All the small things

From The Detail, 5:00 am on 17 August 2024

Take a night walk with Sharon Brettkelly and two blokes fascinated by bugs

Weta

Photo: Wayne O'Keefe

On a cold, dark Saturday night two self-named "nature nuts" are deep in native bush near Whakatāne getting very, very close to some of our tiniest creatures.

So miniscule are the bugs that they look like specks of dirt.

Plant on Brettkelly farm

Photo: Wayne O'Keefe

But they are enough to light up the eyes of Russell Ingram-Seal and Wayne O'Keefe whose close-up camera captures even the hairs on their legs.

On this trip Russell's mission is to find the rare icing sugar wolf spider, so called because of the white hairs all over it. If we locate it.

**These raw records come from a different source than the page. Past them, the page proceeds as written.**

formula & symmetry & system & functional & remark & result \\
\hline
hydrolytic silicon–silicon bond rupture facilitated by ethane-1,2-diamine in a Si(SiH$_3$)(OH)$_2$-SiH$_3$ cluster representing silicon in aqueous medium & - & associative attack at 1 molar etchant, with 3 more water molecules included explicitly & ωB97M-V/C-PCM//B3LYP-D4 & this method missed its lab check; the change with temperature is unreliable & base-10 logarithm of the per-bond Eyring rate in s⁻¹ at 80 °C and an etchant concentration of 1 mol L⁻¹ 3.3 \\
rhenium cobalt boride (ReCoB) & Pnma & structure optimized with r2SCAN, axes chosen so that c > a > b & PBEsol + Boltzmann transport with a constant mean free path & the same calculation in r2SCAN missed its lab check; so anisotropic that a polycrystal's value can lie far from the mean & single-band carrier concentration at 295 K from the absolute value of the mean R$_H$ 2.94 ×10²² cm⁻³; Hall mobility μ$_H$ at 295 K per nanometer of mean free path 1.59 cm²/(V s) \\
α-alumina & R-3c & antimony substitutional on aluminum ($\mathrm{Sb_{Al}}$), total magnetic moment 0 μB for q = +2 and 1 μB for q = +1 & hybrid DFT (HSE06) & one charge is never the lowest (negative U); such values missed their lab check & reorganisation energy λ for q = +2, starting at the q = +1 equilibrium geometry 1.85 eV; Huang–Rhys factor S for relaxation in charge state +2 from the geometry of charge state +1 32; effective harmonic phonon energy of the q = +2 potential energy curve in the +2/+1 configuration coordinate diagram 51 meV; reorganisation energy λ for q = +1, starting at the q = +2 equilibrium geometry 1.97 eV; Huang–Rhys factor S for relaxation in charge state +1 from the geometry of charge state +2 35; effective harmonic phonon energy of the q = +1 potential energy curve in the +2/+1 configuration coordinate diagram 50 meV \\
Y substituting for Hf paired with an O vacancy at the 180° domain wall on (010) in polar orthorhombic (Pca2₁) HfO$_2$ & - & Pbca-like wall with tetragonal mode reversed and polar layers in registry, q = +1, defect pair at (0, 0, 0) and (-0.25, -0.25, 0.25) in the nonpolar parent cell, 3-fold coordinated O site, one pair per 53 Å² of wall, wall motion with O passing through the cation plane & r2SCAN+rVV10 & not checked against measurements & domain-wall propagation barrier in the absence of the defect, at equal wall area 0.826 eV \\
amorphous Si$_3$N$_4$ with surface densities of 4.3 NH$_2$ and 4.3 NH per nm² & - & reaction N-H* + Ti(NMe2)4 → N-Ti(NMe2)3* + HNMe2 (Ti(NMe2)4 = tetrakis(dimethylamido)titanium), lateral cell area: 1.16 nm² & ωB97M-V//r2SCAN+rVV10 & r2SCAN+rVV10 missed its lab check on barriers; its edge-sharing tetrahedra may be unusually reactive; one patch of a glass that a learned potential made; the slab has a lower form & surface reaction barrier starting from the adsorbed state 0.66 eV; E$_{TS}$ relative to the separated reactants -0.34 eV \\
the reaction CH2CHCH(CH2)O* → CH2CH(O)CHCH* + H* on Ir(111) & - & - & rev-vdW-DF2 & not checked against measurements & reaction energy with each species adsorbed separately 0.08 eV \\
surface reaction O$_2$* → 2 O* over the Si-terminated (10-12) plane of NbSi$_2$ & - & - & r2SCAN+rVV10//rev-vdW-DF2 & not checked against measurements; the surface itself rearranges & reaction energy with each species adsorbed separately -5.27 eV \\
4H-silicon carbide & - & phosphorus–hydrogen defect pair ($\mathrm{P_{C}}$–$\mathrm{H_{i}}$), most stable geometry for each charge state & DD-r2SCAN & the pair may not be bound; not checked against measurements & relaxation volume ΔV$_{rel}$ of the +2 charge state, Fermi energy at the valence band edge 15.3 Å^3; ΔV$_{rel}$ (q = +2, E$_F$ = E$_C$) 16.2 Å^3; rate of change of the formation energy with equibiaxial tensile strain in (001), charge +2, Fermi level at the top of the valence band -426 meV/%; strain derivative of the defect formation energy for uniaxial stress along [100] (tensile strain positive), charge state +2, E$_F$ at the VBM, minimum over defect orientations -178 meV/%; strain coefficient of the formation energy (tension positive) for uniaxial loading along [100] with free lateral relaxation, most positive over orientations, charge +2, Fermi level at E$_V$ -163 meV/% \\
gas-phase reaction SnMe3(OMe) → SnMe3 + OMe & - & - & CCSD(T)//PBE0-D3(BJ) & not checked against measurements & bond strength as the dissociation enthalpy at T = 298 K 349.4 kJ/mol \\
a-InGaZnO$_4$ containing one V_O (cooling rate = 270 K/ps) & - & 168-atom cell, configuration 6 & HSE06 + transition-state theory with r2SCAN prefactors & a learned potential made the glass; not checked against measurements & activation energy E$_a$ for diffusion of the defect with charge +2 between 100 and 400 °C 1.32 eV; common logarithm of the pre-exponential diffusion constant D₀ in cm² s⁻¹, charge state +2, 100 to 400 °C -1.0 \\
pristine Cu(111) & - & reaction RuCp2 → C10H9Ru* + H* (by C-H scission; RuCp2 = bis(cyclopentadienyl)ruthenium) at a full inhibitor layer of ethanol (bound by EtOH → C2H5O* + ½ H2; 4.7 per nm²), less one molecule per cell,, 1.48 nm² slab cell, gas phase at 10 Pa & transition-state theory on rev-vdW-DF2//r2SCAN+rVV10 & not checked against measurements; an unconfirmed saddle; the inhibitors move aside, over an unknown barrier; with estimated vibrations & activation energy for reaction out of the adsorbed state from the Arrhenius equation at 250 °C 1.58 eV; decadic logarithm of the rate coefficient in s⁻¹ for reaction out of the adsorbed state at 250 °C -2.5; lg(k$_{rev}$/s⁻¹), T = 250 °C 4.0; decadic logarithm of the reaction probability per incident molecule at 250 °C -15.2 \\
gas-phase ion-pair formation e⁻ + SiCl2(OiPr) → SiCl2⁻ + OiPr⁺ (rearranged) + e⁻ & - & - & ωB97M-V//ωB97X-D3(BJ) & not checked against measurements & thermodynamic threshold energy at 0 K 7.43 eV \\
individual Mo atom on a substrate-free, vacancy-free h-BN single layer & - & - & HSE06+rVV10 on r2SCAN+rVV10 geometries & the same calculation in r2SCAN+rVV10 missed its lab check & adsorption energy at the most stable site, relative to the isolated atom (positive = bound) 0.23 eV; relative energy of the permeation transition state (reference: isolated atom) 5.88 eV \\
Ge (germanium) & Fd-3m & (111) CTB, normal strain of +3% across the plane (positive = tensile), σ$_⊥$ held at the resulting value and its work included, one per 34 Å in a periodic cell & HSE06 on r2SCAN geometries & not checked against measurements & calculated band gap of the unfaulted crystal 0.330 eV \\
the gas-phase reaction Sb(SiMe3)3 + HF → Sb(SiMe3)2F + SiHMe3 & - & - & CCSD(T)//PBE0-D3(BJ) & not checked against measurements & ΔH(298 K) of reaction 37.0 kJ/mol \\
gaseous SeBr3⁻ & - & singlet, anion of: selenium tribromide & ωB97X-D3(BJ) & - & minimum Se–Br distance between central atom and ligand 2.314 angstrom; longest Se(center)–Br(ligand) distance 2.575 angstrom; minimum bond angle θ(Br–Se–Br) 93 °; widest Br–Se–Br angle 174 ° \\
Σ13 (320)[001] symmetric tilt grain boundary in rutile SnO2 & - & - & DFT (PBEsol) & not checked against measurements; may depend on the cell's size & GBE (grain boundary energy) 1.547 J/m^2 \\
amorphous In-Ga-Zn oxide (In:Ga:Zn = 5:1:6) & - & In atom (bonded to 6 O at 2.12 to 2.52 Å), defect-free, quenched sample 1 & LAK on r2SCAN geometries & such values missed their lab check, which had only other elements; a learned potential made the glass & ¹¹⁵In NQCC (C_Q) -203 MHz \\
bare Ru(0001) & - & reaction RuO4 → RuO3* + O* at a full inhibitor layer of aniline (bound by aniline → C6H6N* + ½ H2; 1.9 per nm²), less one molecule per cell,, 1.57 nm² cell, gas at 10 Pa & transition-state theory on optB88-vdW//r2SCAN+rVV10 & not checked against measurements; an unconfirmed saddle; its electronic state is in doubt; with estimated vibrations & common logarithm of the net per-site reaction rate in s⁻¹ at 150 °C, competition from other reactions ignored 4.3; common logarithm of the net per-site reaction rate in s⁻¹ at 250 °C, competition from other reactions ignored 4.3; common logarithm of the net per-site reaction rate in s⁻¹ at 350 °C, competition from other reactions ignored 4.2 \\
wurtzite gallium nitride & - & zinc–hydrogen defect pair ($\mathrm{Zn_{Ga}}$–$\mathrm{H_{i}}$), charge 0, C3v symmetry, local vibrational mode: the 2nd highest of 3, 2-fold degenerate & DFT (r2SCAN) & may lie within the host's longitudinal optical band & mode kinetic energy fraction on the defect H 0.34; squared amplitude of the normalised mass-weighted eigenvector on one N atom at a distance of 1.01 Å from the defect H 0.29 \\
TiO$_2$ with an amorphous structure & - & one H2O molecule, lowest-energy solute site in one amorphous cell, centred 2.31 Å from the nearest atom of the solute-free host, minimum solute–host separation r(H–O) = 1.58 Å & r2SCAN+rVV10 & not checked against measurements; a learned potential made the glass; for the intact gas, which may also react with the glass & E$_{sol}$ (vs. free gas, < 0 if bound) -0.82 eV; ZPE correction to the solution energy 0.12 eV \\
Si DB with Si_2O backbonding near the interface of ZrO$_2$/SiO$_2$/Si(001) & - & top interface SiO$_2$/Si(001), no. 1, 0.6 Å on the Si side & TASK & one site in one model; one charge is only metastable; the same calculation in HSE06 failed its lab check & thermodynamic transition level ε(0/-1) relative to the Si valence band maximum 1.27 eV \\
loss of F⁻ from gaseous SbF$_5$⁻ to give SbF$_4$ & - & - & ωB97M-V//ωB97X-D3(BJ) & not checked against measurements; unsure, as CCSD(T) disagrees & energy of dissociation at 0 K 4.06 eV \\
the gas-phase dissociation TaFCl⁻ → TaCl + F⁻ & - & - & ωB97M-V//ωB97X-D3(BJ) & not checked against measurements; includes a large, rough spin-orbit shift; a ground state's spin is unsure & energy of dissociation at 0 K 4.72 eV \\
ZnO (P63mc) with Mo on 6.25% of the Zn sites (2.6×10²¹ cm⁻³) & - & periodic array of neutral dopants, at the undoped r2SCAN lattice, no spin-orbit coupling & DFT (r2SCAN) & not checked against measurements & total magnetic moment per dopant 2.93 Bohr magnetons; on-site magnetic moment of molybdenum 2.31 Bohr magnetons; magnetic moment on the neighbours of Mo 0.18 Bohr magnetons \\
the gas-phase dissociative electron attachment e⁻ + Ni(OMe) → Ni⁻ + OCH3 & - & - & CCSD(T)//ωB97X-D3(BJ) & not checked against measurements; spin-contaminated & thermodynamic threshold energy at 0 K 1.70 eV \\
diamond cubic silicon & - & carbon–nitrogen defect pair ($\mathrm{C_{Si}}$–$\mathrm{N_{Si}}$), charge -1, atom: Si with 1 N at 1.83 Å and 3 Si at 2.36 to 2.42 Å, 1.8 Å from the defect & HSE06 ΔSCF on r2SCAN geometries & such values missed their lab check; one k-point can split like atoms by about 0.3 eV; the frozen core may make Si's shifts 10 to 20% too large & Si 2p core-level shift relative to the perfect crystal 0.68 eV \\
free pair of neutral sodium and lanthanum atoms & - & lowest-energy electronic solution found, head-on encounter, energy as E$_{CM}$ & scalar-relativistic Hartree-Fock & not checked against measurements & distance of closest approach at 1000 eV 0.526 angstrom; distance of closest approach at 3000 eV 0.3526 angstrom \\
low-cristobalite SiO$_2$ (101) facet terminated by single silanols at 4.9/nm² & - & N atom (in C6H20HfLaN3O2; bonded to 2 C and Hf; one of 2 alike) of the adsorbed product of the step La-O-H* + Hf(NMe2)4 → La-O-Hf(NMe2)3* + HNMe2 (earlier: LaCp3 binds at O-H and loses Cp as CpH, then H2O replaces the grafted group's Cp with OH, releasing CpH (twice)), surface concentration Γ = 0.61 nm⁻² & HSE06 ΔSCF on r2SCAN+rVV10 geometries & its lab check passed, but had no case like this; the product may have lower forms; less sure, as electrons probably drifted into a level that the hole pulls down & binding energy E$_b$ of the nitrogen 1s level with respect to the vacuum level of the surface without adsorbates (calibrated to one measured line) 403.25 eV \\
SiBr3I adsorbed on Si-terminated ZrSi2(021) (axes c < a < b) & - & - & detailed balance with unit sticking on r2SCAN+rVV10//rev-vdW-DF2 & the same calculation in rev-vdW-DF2 missed its lab check on binding energies & log10(k$_{des}$/s⁻¹) at 200 °C 10.4; log10(k$_{des}$/s⁻¹) at 300 °C 11.5; log10(k$_{des}$/s⁻¹) at 400 °C 12.2 \\
a free-standing (001) film of 6 cation layers cut from polar orthorhombic (Pca21) HfO2 & - & polar axis c, 1×2 cell, with 2 × (OH⁻ added on the positive face and H⁺ added on the negative face), doped with 1 La for Hf and 1 F for O per 52 Å² cell, dopants in the middle layers & r2SCAN on r2SCAN+rVV10 geometries & not checked against measurements; sensitive to the arrangement of H; its sign can depend on which middle layer the dopants took & change in E$_{vac}$(positive polar face) − E$_{vac}$(negative polar face) due to doping -1.12 eV \\
free-standing (100) slab of antipolar orthorhombic (Pbca) HfO$_2$ with 6 cation layers & - & clean surfaces, biaxial strain ε = +3%, indices of the 10.0 × 5.2 × 5.0 Å bulk cell & r2SCAN+rVV10 & not checked against measurements; it may have no barrier to the lower form; only metastable & separation of cation layers 1 and 2 (layer 1 outermost, mean of the two faces) 2.162 angstrom; separation of cation layers 2 and 3 (layer 1 outermost, mean of the two faces) 2.649 angstrom; separation of cation layers 3 and 4 (layer 1 outermost, mean of the two faces) 2.210 angstrom \\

We're on the Brettkelly family farm which is a mix of native bush, exotic forest and flat pasture. 

Tonight, we want to get an idea of the state of the health of our 35-hectares of native bush in the hope that one day, like many landowners around the country, we can bring kiwi here and be part of Whakatāne's claim as the kiwi capital of the world.

Sharon Brettkelly with Russell Ingram-Seal

Photo: Pietra Brettkelly

Russell calls himself a nut for invertebrates and kiwi. He started the night walks with Whakatāne Kiwi Trust, and is also involved in a new book about beetles. He's armed with a plastic beating stick and tray to catch the bugs; a high-end torch which lights up the bugs like a disco ball; a jar with a magnifying glass lid; and a pencil with a brush at the other end.

Wayne's hefty high-end camera can capture the tiniest hairs on the tiniest creatures. Nature photography is his passion and is part of his work with the Bay Conservation Alliance, a charitable trust that supports community conservation groups.

He leads the ground breaking Project Keep, the Kōkako Ecosystem Expansion Programme that aims to connect two isolated groups of the bird in the Bay of Plenty.

"Not in my lifetime, but ultimately all the kōkako populations in the Bay of Plenty are connected," he says. 

Tonight, it is the flora that impresses Wayne.

"I've been blown away by the mosses, and the little warts and the filmy ferns. It's special for that," he says.